Data cleaning in DAX: Splitting text strings
This tutorial is also published on my personal website.
When working on datasets that contain text strings, it is common that we need to split a text string into two or more portions, or to extract a part of the text string. This quick tutorial will show how we can work with text strings in Power BI using DAX language.
Recently, I was working on a dataset of job postings for Data Analyst position in the US on Glassdoor. The dataset includes several parts of the job postings including the estimated salary, but when I tried to visualize the distribution of salary category I realized the salary groups are inconsistently categorized, meaning that a job has been estimated a salary between $46K-$87K and another posting has the value of $51K-$88K and so on. Another issue was that there is a constant text of “(Glassdoor est.)” in front of each value, separated by a space character.
In this case the first step is to remove the constant text from the values. The easy way is to use “Split Column” feature in Power Query Editor. There are different options available to make splits, in this case we choose “Split by Delimiter” and will select Space as the delimiter.
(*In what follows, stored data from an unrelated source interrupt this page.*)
Be2PN3 (Cmc21, powder) | measured | unit cell a = 8.461 Å, b = 4.878 Å, c = 4.569 Å
Ti6O11 (P-1) | measured | unit cell b = 7.14 Å
C9H6AuClN3PS3 (P-1, 100 K) | measured | unit cell a = 8.07 Å, b = 8.608 Å, c = 10.518 Å
CuIn0.84Zn0.16Se2 (I-42d, nanostructure) | measured | unit cell a = 5.779 Å, c = 11.54 Å
Nb7P4 (C2/m) | measured | unit cell 15.65 Å³ per atom
AgCSN (C2/c, 293 K) | measured | unit cell 18.00 Å³ per atom
Pb0.621Cd0.3Sr0.079F2 (Fm-3m) | measured | unit cell a = 5.755 Å
Mn3GaC (Pm-3m) | measured | unit cell a = 3.896 Å, 11.83 Å³ per atom
SmBi2ClO4 (P4/mmm) | measured | unit cell a = 3.887 Å, c = 8.95 Å, 16.90 Å³ per atom
C20H19F (P-1, 296 K) | measured | unit cell 9.25 Å³ per atom
LaBaZnNbO6 (Fm-3m) | measured | unit cell a = 8.086 Å
K3VS4 (Pnma) | measured | unit cell a = 9.143 Å, b = 10.59 Å, c = 9.107 Å, 27.56 Å³ per atom
H9C6SNO3 (Pna21, 173 K) | measured | unit cell a = 11.085 Å, b = 8.143 Å, c = 8.453 Å, 9.54 Å³ per atom
SmCuS2 (P21/c) | measured | unit cell 19.29 Å³ per atom
K2Si4O9 (P63/m) | measured | unit cell a = 6.612 Å, c = 9.51 Å, 12.00 Å³ per atom
CoH16C4N2Cl4 (P21/c, 173 K) | measured | unit cell 11.94 Å³ per atom
Sm3Co29Si4B10 (P4/nmm) | measured | unit cell a = 11.22 Å, c = 7.877 Å, 10.78 Å³ per atom
VS2 (P-3m1, monolayer, 1T (octahedral), phase I) | measured | unit cell a = 3.25 Å
La4Ni3O10 (P21/c, powder, monoclinic trilayer Ruddlesden-Popper, Z=2, P2_1/a setting) | measured | unit cell a = 5.408 Å, b = 5.453 Å, c = 14.255 Å
C9Fe3O9Te2 (P-1) | measured | unit cell a = 6.947 Å
Ru0.68Au0.32 (P63/mmc, nanostructure, 303 K) | measured | unit cell a = 2.763 Å, c = 4.39 Å
MnP (Pnma, orthorhombic, distorted NiAs type (Pbnm setting), Pbnm setting) | measured | unit cell a = 5.916 Å
Ge0.968Sn0.032 (Fd-3m, 52 nm, 295 K) | measured | unit cell a = 5.684 Å
Sr2ZnS3 (Pnma, powder) | measured | unit cell a = 8.458 Å, b = 4.069 Å, c = 16.401 Å
H4C4S (P21, 100 K) | measured | unit cell 11.71 Å³ per atom
Cd0.947Zn0.053O (Fm-3m, film) | measured | unit cell a = 4.669 Å
LaFeO3 (Pnma, ceramic, orthorhombic perovskite, Pnma setting, 300 K) | measured | unit cell a = 5.566 Å, b = 7.854 Å, c = 5.554 Å
NaPtF6 (R-3, 100 K) | measured | unit cell a = 5.17 Å
HoZnPO (R-3m) | measured | unit cell c = 30.249 Å
Sr(MnGe)2 (I4/mmm, powder, 295 K) | measured | unit cell a = 4.305 Å, c = 10.929 Å
In3Au10 (P63/m) | measured | unit cell a = 10.539 Å, c = 4.786 Å, 17.71 Å³ per atom
NdTaO4 (P2/c) | measured | unit cell b = 5.6 Å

The band gap in silicon(IV) oxide amounts to about 9.0 eV.

How wide is the band gap in neodymium hafnium oxide (Nd2Hf2O7)? It's 5.0 eV.

It takes approximately 3.06 eV to lift an electron across the band gap of praseodymium orthovanadate (PrVO4).

The band gap in GaFeO3 amounts to about 2.7 eV.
Reported measurements

compound	unit cell (measured)
NaNbO3 (R3c, powder, 12 K)	a = 5.481 Å, c = 13.685 Å
Mg3As2 (Pn-3m)	a = 6.1 Å, 22.70 Å³ per atom
H2C5S3Br2 (P21/c, 120 K)	17.59 Å³ per atom
K2ZnCr4H4O16 (P-1)	13.58 Å³ per atom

Now we have split the column into two different columns. We can delete the second column as we will just need the first one. In the first column, now we have different ranges of salaries. We can either make our own groupings, or calculate the mean for each row and visualize the distribution of salary means. Therefore, we will need to extract two numbers from the text string, the minimum and maximum of each row’s salary range.
One thing we should take into consideration is that not all the rows have the same length of characters (Some salaries have three digits while some have two). In below code, I defined separate variables for the minimum and the maximum range and at the end calculated the mean and assigned it to another variable:
Salary AVG =var SalMin = MID([Salary Group], 2, SEARCH("-", [Salary Group],1)-3)var SalMax = MID([Salary Group], SEARCH("-", [Salary Group],2)+2 ,IF(LEN([Salary Group]) = 9, SEARCH("K", [Salary Group],7)-7, SEARCH("K", [Salary Group],7)-8))var SalAVG = (SalMax + SalMin)/2return SalAVG
Variable SalMin
takes characters starting from the second character of column Salary Group
and goes further, then searching for the “-” character and specifies the character number that contains the “-” character. As it can be seen we need to subtract 3 characters to reach the minimum range number.
If we use the same formula for the maximum range number, we will receive undesired output for the ranges that contain three digit numbers for both minimum and the maximum range. To avoid this, I let an IF statement decides how much the MID formula should go further in extracting the range number.
In order to ensure the right outcome generated, I have added two other columns for the minimum and the maximum range. It is suggested that to use as few calculated columns as possible in our dataset to avoid performance issues. So once we ascertained about the correctness of the output, we can delete those columns.
When working with datasets, it is common that we need to clean the dataset or customize it based on the data we require for executing analytics. Above mentioned techniques can be used when we need to quickly organize text strings or extract values from a text.